After a lot of talk about Iowa and New Hampshire having too much impact and then questioning of the impact of the compacted schedule, the primary season seems to be working out pretty well.
Stephen J. Dubner of Freakonomics blog explains why this has been the best primary season ever.
I’d like to suggest an opposing view: this primary season has been remarkably successful at letting the public come to know the candidates and what they’re about. Why?
For one thing, there has been massive exposure to every significant candidate, thanks in part to the scattered primary schedule. There have been so many debates that a voter would have had to try hard not to at least read about them, let alone see them.
But the second reason is, I think, far more important. This year’s primary schedule has forced candidates to act a bit less like candidates and a bit more like managers — and, therefore, a bit more like an actual President.
Think about it.
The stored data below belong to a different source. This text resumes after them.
First-principles data

| compound | space group | system | theory | remark | result |
|---|---|---|---|---|---|
| CHf | P63mc | neutral v_C center (site 2 of 2), 32-atom supercell | DFT-PBEsol | doubtful: the moment doesn't fit the electron count, so bands are partly filled on this k-mesh | M_tot per cell 0.595 Bohr magnetons; largest local magnetic moment (spin contribution) 0.038 Bohr magnetons |
| Hf3N4O6Ti3 | Amm2 | Cl_O center (next to 4 Ti), 8.33% Cl doping | DFT-r2SCAN | - | M_tot per cell 1 Bohr magnetons; largest local magnetic moment (spin contribution) 0.424 Bohr magnetons |
| As3Ga2In2Sb | R3m | Fe_Ga center (site 2 of 2), 1 in every 8 substituted | DFT-PBEsol | doubtful: the moment doesn't fit the electron count, so bands are partly filled on this k-mesh | M_tot per cell 3.297 Bohr magnetons; largest local magnetic moment (spin contribution) 2.794 Bohr magnetons |
| rutile O2Sn | P42/mnm | neutral F_i center, 24-atom supercell | WC | - | M_tot per cell 1 Bohr magnetons; largest local magnetic moment (spin contribution) 0.340 Bohr magnetons |
| K6Si2O7 | P21/c | N substituting for O (site 3 of 4), 1 in 14 | r2SCAN+D3(BJ) | - | M_tot per cell 1 Bohr magnetons; largest local magnetic moment (spin contribution) 0.522 Bohr magnetons |
| BCa3N3 | P4/mmm | Si_N center (next to 1 B), 1 in every 12 substituted | DFT (LDA) | doubtful | M_tot per cell 0.224 Bohr magnetons; largest local magnetic moment (spin contribution) 0.092 Bohr magnetons |
| diamond cubic Si | Fd-3m | neutral v_Si center, 32-atom supercell | DFT-r2SCAN | doubtful | M_tot per cell 2 Bohr magnetons |
| ordered Hg0.5Cd0.5S | Cm | Cu_Cd center (site 2 of 3), 1 in every 9 substituted | DFT-PBE | doubtful | M_tot per cell 0.252 Bohr magnetons; largest local magnetic moment (spin contribution) 0.088 Bohr magnetons |
| AlB5N6 | Cm | neutral v_N center (site 1 of 6), 36-atom supercell | DFT (LDA) | - | M_tot per cell 1 Bohr magnetons; largest local magnetic moment (spin contribution) 0.189 Bohr magnetons |
| ilmenite-type MgMnO3 | - | Ga_Mg center, 1 in every 8 substituted | DFT-PBEsol | - | M_tot per cell 0.958 Bohr magnetons; largest local magnetic moment (spin contribution) 2.778 Bohr magnetons |
| O6Pb2TiZr | I4mm | Br_O center (site 2 of 3), 1 in every 18 substituted | DFT-PBEsol | doubtful | M_tot per cell 0.022 Bohr magnetons; largest local magnetic moment (spin contribution) 0.247 Bohr magnetons |
| ordered Ge1.5Si1.5N4 | P-6 | C_N center (next to 3 Si), 12.5% C doping | DFT-PBE | doubtful | M_tot per cell 0.111 Bohr magnetons; largest local magnetic moment (spin contribution) 0.047 Bohr magnetons |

The schedule called for a dazzling array of primary variables: some were public caucuses and some were standard private votes; independents voted in some primaries and not in others; both parties held primaries on the same day in some states and on different days in others. And then there’s the intense clustering of many primaries in many states in a relatively short time.
So what have the candidates been forced to do? Strategize intensely, adapt to a slew of different circumstances and formats, and, most of all, figure out how best to allocate precious resources — money and time chief among them — in order to optimize their outcome.
1 comment:
Yow. While this has been an interesting primary season, it has been far from any standard I would use to describe the "best."